Analysis: Community service overseas is valuable but is the cost too high?

September 10, 2018 — by Andrew Lee and Jeffrey Ma

Debating whether or not volunteering over seas helps with college applications

In the animal shelters of Nepal, the ribs of the cows are visible through their skin, and dogs are found dead every week.

After witnessing such a desolate scene while attending the Nepal Orphanage Improvement (NOI) summer program in Kathmandu, junior Daniel Ning was inspired to start his own organization to fundraise and send supplies to the shelters in Nepal.

Ning is just one of many who have invested parts of their summer breaks in volunteering, with multiple students choosing to journey overseas to participate in similar programs.

Whether it is to help those in dire need or to boost their college applications or some combination of both, many students believe that volunteering for periods of time abroad is an invaluable experience.

One program that several students have attended this past summer is the NOI summer program in Kathmandu. There, they were tasked with teaching and playing with local students, and were given chances to participate in small excursions to places like animal shelters.

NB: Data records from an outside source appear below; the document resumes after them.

{"formula": "amorphous In-Ga mixed oxide with a molar In-to-Ga ratio of 1:1", "case": "In atom (bonded to 6 O; 3.24 Å from the defect) at interstitial H (charge -1; as H on metal; nearest metals Ga at 1.6 Å, Ga at 2.0 Å, Ga at 2.8 Å, In at 3.2 Å and In at 3.2 Å)", "xc": "r²SCAN", "remark": "not checked against measurements; a learned potential made the glass; usually not the lowest form at this charge; without the cell's charged background, about 0.2 eV higher per unit of positive charge; with the core hole its sign may differ", "initial-state In 1s binding-energy shift (relative to its element's mean in the defect-free film) [eV]": 0.18, "initial-state In 1s binding-energy shift (relative to the same atom without the defect) [eV]": -0.04}
{"formula": "aqueous conversion of [HfF3(H2O)5]⁺ (dodecahedral, singlet) to [HfF3(H2O)3]⁺ (octahedral, singlet)", "case": "balanced with H2O(l)", "xc": "LC-ωPBE-D3(BJ)/SMD//B3LYP-D4 with no outer waters", "remark": "not checked against measurements; a structure keeps a stray imaginary mode", "standard Gibbs energy change at 25 °C [kJ/mol]": -13.2}
{"formula": "reaction NH3* → NH2* + H* on Si-terminated ZrSi2(021) (axes c < a < b)", "xc": "harmonic transition-state theory on RPBE//rev-vdW-DF2", "log10 of the forward rate constant in s⁻¹ (200 °C)": 3.6, "log10 of the forward rate constant in s⁻¹ (300 °C)": 5.2, "log10 of the forward rate constant in s⁻¹ (400 °C)": 6.3, "log10 of the backward rate constant in s⁻¹ (300 °C, per site at unit coverages)": -3.4, "log10 of the reaction probability per collision from the gas (300 °C)": -7.0}
{"formula": "free pair of neutral silicon and technetium atoms", "case": "lowest-energy electronic solution found, vs. two non-interacting atoms", "xc": "scalar-relativistic LDA", "remark": "not checked against measurements", "interaction energy (1.1 Å apart) [eV]": 59.43, "interaction energy (1.2 Å apart) [eV]": 36.17, "interaction energy (1.3 Å apart) [eV]": 21.08, "interaction energy (1.4 Å apart) [eV]": 11.60, "interaction energy (1.5 Å apart) [eV]": 5.201, "interaction energy (1.6 Å apart) [eV]": 0.897}
{"formula": "wurtzite zinc monoxide", "sg": "P6_3mc, No. 186", "case": "B substituting for Zn, charge state +1, free-carrier scattering neglected, defect concentration 1 × 10²⁰ cm⁻³, T = 300 K, RTA", "xc": "r2SCAN + T-matrix and Boltzmann transport", "remark": "this method missed its lab check on dopants that give free carriers; the defect's scattering is probably a little low", "phonon frequency (below which 50% of the heat is carried) [THz]": 1.9, "phonon mean free path (below which 50% of the heat is carried) [nm]": 120}
{"formula": "CuAu-I ordered In0.5Ga0.5As", "sg": "P-4m2, tetragonal", "case": "interstitial silver diffusion, an ordered alloy, path: the lowest for long-range travel, charge +1", "xc": "GGA-PBEsol", "remark": "a rival form or path lies close; not checked against measurements", "migration volume (positive if pressure raises the barrier) [Å³]": 3.4, "slope of the migration barrier with tensile biaxial strain in the (001) plane [meV/%]": -10, "slope of the migration barrier with tensile strain under uniaxial stress along [100] of the tetragonal cell (minimum over orientations) [meV/%]": -22, "slope of the migration barrier with tensile strain under uniaxial stress along [100] of the tetragonal cell (maximum over orientations) [meV/%]": 12}
{"formula": "aqueous conversion of [Cu(C2H3O2)(OH)(H2O)3] (square pyramidal, doublet, ligand bound by 1 carboxyl O) to [Cu(C2H3O2)(OH)(H2O)2] (square planar, doublet, ligand bound by 1 carboxyl O)", "case": "balanced by liquid water; ligand, in any protonation state: acetate", "xc": "LC-ωPBE-D3(BJ)/SMD//B3LYP-D4 with no outer waters", "remark": "not checked against measurements", "standard Gibbs energy change at 25 °C [kJ/mol]": -1.5}
{"formula": "a 5-layer stack of MoS2 in AbA BaB AcA CaC AcA stacking", "case": "sites lettered from the bottom, anions in capitals", "xc": "rev-vdW-DF2", "remark": "not checked against measurements", "spacing between the facing atomic planes of layers 1 and 2 (from the bottom) [Å]": 3.040, "spacing between the facing atomic planes of layers 2 and 3 (from the bottom) [Å]": 3.014, "spacing between the facing atomic planes of layers 3 and 4 (from the bottom) [Å]": 3.039, "spacing between the facing atomic planes of layers 4 and 5 (from the bottom) [Å]": 3.040}
{"formula": "free pair of neutral hydrogen and silver atoms", "case": "lowest-energy electronic solution found, vs. two non-interacting atoms", "xc": "scalar-relativistic r2SCAN", "remark": "not checked against measurements", "interaction energy (0.05 Å apart) [eV]": 8839.0, "interaction energy (0.07 Å apart) [eV]": 5521.0, "interaction energy (0.1 Å apart) [eV]": 3213.0, "interaction energy (0.125 Å apart) [eV]": 2219.1, "interaction energy (0.15 Å apart) [eV]": 1610.0, "interaction energy (0.2 Å apart) [eV]": 947.6}
{"formula": "4H-SiC", "case": "gallium dopant on a silicon site (GaSi), minimum-energy configuration at every charge state", "xc": "r²SCAN", "remark": "not checked against measurements", "relaxation volume (charge 0) [Å³]": 4.2, "slope of the formation energy with tensile biaxial strain in the (001) plane (charge 0) [meV/%]": -75, "slope of the formation energy with tensile strain under uniaxial stress along [100] (charge 0, minimum over orientations) [meV/%]": -80, "slope of the formation energy with tensile strain under uniaxial stress along [100] (charge 0, maximum over orientations) [meV/%]": -5}
{"formula": "(101) surface of α-cristobalite SiO2 with a single-silanol density of 4.9 nm⁻²", "case": "O atom (in C2H8GaHfO3; bonded to Ga and Hf; accepting an H bond from O) of the adsorbed product of the step Hf-O-H* + GaMe3 → Hf-O-GaMe2* + CH4 (earlier: HfCl4 binds at O-H and loses Cl as HCl, then H2O replaces the grafted group's Cl with OH, releasing HCl (three times)), adsorbed at a surface density of 0.61 × 10¹⁴ per cm²", "xc": "r2SCAN on r2SCAN+rVV10 geometries", "remark": "the product may have lower forms", "Bader charge of O (ground state) [e]": -1.28, "Bader charge of O (with the core hole, counting its charge) [e]": -0.76, "adsorbate's gain of Bader electrons with the core hole (which overstates the charge transfer)": 0.18}
{"formula": "cluster of 3 Mo atoms on a 1L h-BN sheet", "case": "energetically preferred flat adsorption geometry", "xc": "r2SCAN+rVV10", "shortest Mo-Mo distance within the cluster [Å]": 2.21, "shortest distance to a surface N atom [Å]": 2.27, "net Bader charge on the cluster [e]": 0.63, "net Hirshfeld spin moment on the cluster [μB]": 1.8, "adhesion energy against the free cluster frozen in this shape (positive if bound) [eV]": 1.74}
{"formula": "gaseous BCl(PH3)", "case": "name: chloro(phosphine)boron", "xc": "ωB97M-V//ωB97X-D3(BJ)", "remark": "a ground state's spin is unsure", "root-mean-square radius of the orbital emptied by vertical ionization [Å]": 2.0}
{"formula": "BMe3 adsorbed on Ru(0001), with a quarter layer of O in hcp hollows (2×2)", "case": "adsorbed without dissociation, 0.99/nm²", "xc": "vdW-DF2", "remark": "not checked against measurements", "adsorption energy (negative if bound) [eV]": -0.45}
{"formula": "wurtzite Al0.67Sc0.33N in which Zn replaces 8.33% of the cations and O replaces 8.33% of the anions", "case": "zero stress, one Al28Sc16Zn4N44O4 special quasirandom structure (SQS)", "xc": "r2SCAN+rVV10", "remark": "this method missed its lab check", "optical permittivity perpendicular to c": 4.98, "optical permittivity along c": 5.26}
{"formula": "(100) slab in vacuum with 2 cation layers cleaved from bulk θ-Al2O3 (space group C2/m)", "case": "indices based on a 11.8 × 2.9 × 5.6 Å unit cell, bare surfaces", "xc": "r2SCAN+rVV10", "remark": "not checked against measurements", "surface stress along the cell's 2.90 Å edge (positive if tensile) [N/m]": 3.97, "surface stress perpendicular to the cell's 2.90 Å edge (positive if tensile) [N/m]": 2.27, "magnitude of the shear surface stress along the cell's 2.90 Å edge [N/m]": 0.00}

Some students who participated include sophomore Henry Weng, Selina Yang, Charlie Liu and Ning and senior Sarah Meng. The program is run by IvyMax, which, according to ivymax.com, is “a leading in-center and online education service provider that prepares students exceptionally well for admission to top-tier universities and beyond.”

For around $4,500, the program provides food, board and transportation for a duration of two weeks.

Whether or not the students themselves truly wanted to make a difference in a deprived community abroad, it’s almost impossible to ignore that one main purpose of the program is to supplement college applications and to strengthen students’ lists of extracurricular activities. After all, IvyMax itself is a college preparatory institution, providing mostly preparation for SATs, AP tests and various other subjects such as critical reading and thinking.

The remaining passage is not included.